There is one thing which absolutely must be noted about Petite Cossette: it is a superb demonstration of highly artistic cinematography. The director of this series went on to do Moon Phase, another series which made extensive use of artistic cinematography, though not to the extreme degree found here in Petite Cossette. This may be the most surreal title currently in my collection, and I have Adolescence Apocalypse, so that’s saying something. Petite Cossette immerses the viewer in carefully designed virtual camera angles. It is an extremely artistic presentation, nearly to the point of overwhelming.
Also like the subsequent Moon Phase, Petite Cossette is draped in Gothic overtones, but in this case they are in the spotlight. Indeed, Petite Cossette is virtually an ode to the Gothic Lolita movement in Japan. The artistic style bleeds through every aspect of the series, including Yuki Kajiura’s score. It’s not so much a case of style over substance, but more that the style makes the substance. Becoming lost in the imagery is as much a part of the experience of watching Petite Cossette as following the story is. On my first viewing several years ago, I found the imagery to be so thick that after finishing the series, I still wasn’t sure what I had just watched. I was able to at last distill the story from it on this, my second viewing. Still, the imagery remains so dense that it’s easy to lose the story if one spends too much time basking in the imagery, and it is very easy to get lost in the visual aspect of Petite Cossette.
Why have I spent so much time talking about the visual characteristics of this series? Because they really are that integral to being able to appreciate it. Those unfamiliar with surreal or avant-garde storytelling will likely find Le Portrait de Petite Cossette a challenge to watch. This OVA certainly asks more of the viewer than your average film or series. It’s not so much that one needs to think while watching it, but more that one needs to pay attention. Blink, and the story will leave you behind.

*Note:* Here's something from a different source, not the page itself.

5.312743, 4.09228], [5.169051, 2.611102, 3.775049], [7.902661, -0.125328, 3.775049], [7.869283, 2.595822, 3.775049], [8.715669, 2.313693, 13.646222], [2.73003, 3.424109, 13.646222], [10.323584, 4.483046, 13.646222], [7.056275, 0.1568, 13.646222], [1.090146, 1.235247, 13.963454], [2.449311, 5.312743, 11.784931], [4.635667, 3.695446, 11.822282], [6.784939, 2.062438, 11.822282], [8.987006, 0.408056, 11.822282], [8.417947, 4.211709, 11.822282], [7.087378, 0.163186, 9.88173], [1.090146, 1.235247, 9.88173], [8.684567, 2.307308, 9.88173], [2.736415, 3.393007, 9.88173], [10.317198, 4.514148, 9.88173], [8.987006, 0.408056, 7.941179], [2.981285, 1.493379, 7.941179], [2.449311, 5.312743, 7.978529], [4.635667, 3.695446, 7.941179], [6.784939, 2.062438, 7.941179], [2.73003, 3.424109, 6.117239], [10.323584, 4.483046, 6.117239], [7.056275, 0.1568, 6.117239], [1.090146, 1.235247, 5.800007], [8.715669, 2.313693, 6.117239], [2.432621, -0.122508, 15.988412], [7.884562, 5.296053, 15.988412], [5.167641, -0.123918, 15.67118], [5.169051, 2.611102, 15.988412], [5.184331, 5.311333, 15.988412], [3.809609, 1.217271, 17.812352], [6.525674, -1.465108, 17.812352], [3.7905, 6.670776, 17.812352], [6.526807, 3.953578, 17.849702], [6.544783, 6.673041, 17.812352], [5.145281, 2.590051, 0.010557], [5.163281, 5.335103, 0.010557], [2.453672, -0.146278, 0.010557], [7.908332, 5.317104, 0.010557], [5.167641, -0.123918, 0.010557], [6.526807, 3.953578, 1.913758], [6.544783, 6.673041, 1.951109], [3.809609, 1.217271, 1.951109], [6.525674, -1.465108, 1.951109], [3.7905, 6.670776, 1.951109], [7.884562, 5.296053, 3.775049], [5.167641, -0.123918, 4.09228], [10.605713, 5.329432, 3.775049], [5.184331, 5.311333, 3.775049], [2.432621, -0.122508, 3.775049], [3.279008, -0.404637, 13.646222], [8.166691, 6.14244, 13.646222], [4.886923, 1.764716, 13.646222], [4.337945, 5.593462, 13.646222], [6.526807, 3.953578, 13.963454], [5.167641, -0.123918, 11.784931], [7.353997, -1.741215, 11.822282], [4.066608, 7.499099, 11.822282], [6.268675, 5.844717, 11.822282], [2.981285, 1.493379, 11.822282], [4.369047, 5.599847, 9.88173], [6.526807, 3.953578, 9.88173], [3.247905, -0.411023, 9.88173], [8.173077, 6.111337, 9.88173], [4.880537, 1.795818, 9.88173], [6.268675, 5.844717, 7.941179], [8.417947, 4.211709, 7.941179], [5.167641, -0.123918, 7.978529], [7.353997, -1.741215, 7.941179], [4.066608, 7.499099, 7.941179], [8.166691, 6.14244, 6.117239], [4.886923, 1.764716, 6.117239], [4.337945, 5.593462, 6.117239], [6.526807, 3.953578, 5.800007], [3.279008, -0.404637, 6.117239]]}, "relaxed_by_dft_angstrom": {"symbols": ["Ir", "Ir", "Ir", "Ir", "Ir", "Ir", "Ir", "Ir", "Ir", "Ir", "Ir", "Ir", "Ir", "Ir", "Ir", "Ir", "Ir", "Ir", "Ir", "Ir", "Ir", "Ir", "Ir", "Ir", "Ir", "Ir", "Ir", "Ir", "Ir", "Ir", "Ir", "Ir", "Ir", "Ir", "Ir", "Ir", "Ir", "Ir", "Ir", "Ir", "Ir", "Ir", "Ir", "Ir", "Ir", "Ir", "Ir", "Ir", "Ir", "Ir", "Ir", "Ir", "Ir", "Ir", "Ir", "Ir", "Ir", "Ir", "Ir", "Ir", "Ir", "Ir", "Ir", "Ir", "Ir", "Ir", "Ir", "Ir", "Ir", "Ir", "Ir", "Ir", "Ir", "Ir", "Ir", "Ir", "Ir", "Ir", "Ir", "Ir", "Ir", "Ir", "Ir", "Ir", "Ir", "Ir", "Ir", "Ir", "Ir", "Ir", "Ir", "Ir", "Ir", "Ir", "Ir", "Ir", "Ir", "Ir", "Ir", "Ir"], "cell": [[8.154992, -2.718331, 0.0], [2.718331, 8.154992, 0.0], [0.0, 0.0, 19.742347]], "positions": [[7.865153, 2.603709, 15.983726], [2.440014, 2.573593, 15.983726], [2.449311, 5.312743, 15.682297], [10.6136, 5.333562, 15.983726], [7.906791, -0.133215, 15.983726], [9.245065, 3.939714, 17.816156], [3.808549, 3.967441, 17.816156], [6.512943, 1.235319, 17.816156], [1.090145, 1.235247, 17.852716], [9.259001, 1.235174, 17.816156], [10.582597, 5.306765, 0.010557], [7.879994, -0.102212, 0.010557], [7.89195, 2.572706, 0.010557], [2.471017, 2.60039, 0.010557], [2.449311, 5.312743, 0.010557], [1.090145, 1.235247, 1.910745], [9.259001, 1.235174, 1.947305], [9.245065, 3.939714, 1.947305], [3.808549, 3.967441, 1.947305], [6.512943, 1.235319, 1.947305], [2.440014, 2.573593, 3.779735], [2.449311, 5.312743, 4.081163], [5.176938, 2.615231, 3.779735], [7.906791, -0.133215, 3.779735], [7.865153, 2.603709, 3.779735], [8.723705, 2.317525, 13.650908], [2.726198, 3.432145, 13.650908], [10.327416, 4.47501, 13.650908], [7.04824, 0.152968, 13.650908], [1.090145, 1.235247, 13.952337], [2.449311, 5.312743, 11.781919], [4.632236, 3.692879, 11.818478], [6.787506, 2.059006, 11.818478], [8.984439, 0.411487, 11.818478], [8.421378, 4.214276, 11.818478], [7.088279, 0.161693, 9.88173], [1.090145, 1.235247, 9.88173], [8.683665, 2.308801, 9.88173], [2.734922, 3.392105, 9.88173], [10.318692, 4.51505, 9.88173], [8.984439, 0.411487, 7.944983], [2.984717, 1.495946, 7.944983], [2.449311, 5.312743, 7.981542], [4.632236, 3.692879, 7.944983], [6.787506, 2.059006, 7.944983], [2.726198, 3.432145, 6.112553], [10.327416, 4.47501, 6.112553], [7.04824, 0.152968, 6.112553], [1.090145, 1.235247, 5.811124], [8.723705, 2.317525, 6.112553], [2.428492, -0.114621, 15.983726], [7.876675, 5.291924, 15.983726], [5.167641, -0.123918, 15.682297], [5.176938, 2.615231, 15.983726], [5.188461, 5.303446, 15.983726], [3.808404, 1.221383, 17.816156], [6.526879, -1.46922, 17.816156], [3.794613, 6.671981, 17.816156], [6.526807, 3.953578, 17.852716], [6.540671, 6.671836, 17.816156], [5.145935, 2.588434, 0.010557], [5.161664, 5.334449, 0.010557], [2.455289, -0.145625, 0.010557], [7.907679, 5.318721, 0.010557], [5.167641, -0.123918, 0.010557], [6.526807, 3.953578, 1.910745], [6.540671, 6.671836, 1.947305], [3.808404, 1.221383, 1.947305], [6.526879, -1.46922, 1.947305], [3.794613, 6.671981, 1.947305], [7.876675, 5.291924, 3.779735], [5.167641, -0.123918, 4.081163], [10.6136, 5.333562, 3.779735], [5.188461, 5.303446, 3.779735], [2.428492, -0.114621, 3.779735], [3.287043, -0.400805, 13.650908], [8.162859, 6.150475, 13.650908], [4.890755, 1.75668, 13.650908], [4.329909, 5.58963, 13.650908], [6.526807, 3.953578, 13.952337], [5.167641, -0.123918, 11.781919], [7.350566, -1.743783, 11.818478], [4.069175, 7.495668, 11.818478], [6.266108, 5.848149, 11.818478], [2.984717, 1.495946, 11.818478], [4.369949, 5.598354, 9.88173], [6.526807, 3.953578, 9.88173], [3.247004, -0.40953, 9.88173], [8.171584, 6.110436, 9.88173], [4.88203, 1.796719, 9.88173], [6.266108, 5.848149, 7.944983], [8.421378, 4.214276, 7.944983], [5.167641, -0.123918, 7.981542], [7.350566, -1.743783, 7.944983], [4.069175, 7.495668, 7.944983], [8.162859, 6.150475, 6.112553], [4.890755, 1.75668, 6.112553], [4.329909, 5.58963, 6.112553], [6.526807, 3.953578, 5.811124], [3.287043, -0.400805, 6.112553]]}}, {"cell": "Σ5(100) twist boundary with one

Petite Cossette isn’t just a cinematographer’s playground either; those who enjoy horror of a slightly more artistic nature will find much to enjoy here as well. There is quite a bit of disturbing imagery in the series, and Petite Cossette is a fine entry in the “creepy little girl” genre, due in large part to the unconventional (by anime standards) character designs. Under the right circumstances, this series could lead to sleepless nights.
Le Portrait de Petite Cossette is a dark, surreal tale. It drowns the viewer in imagery, and stands apart from the pack due to its unconventional approach. This is a series for those who enjoy their anime as a form of artistic expression as well as entertainment.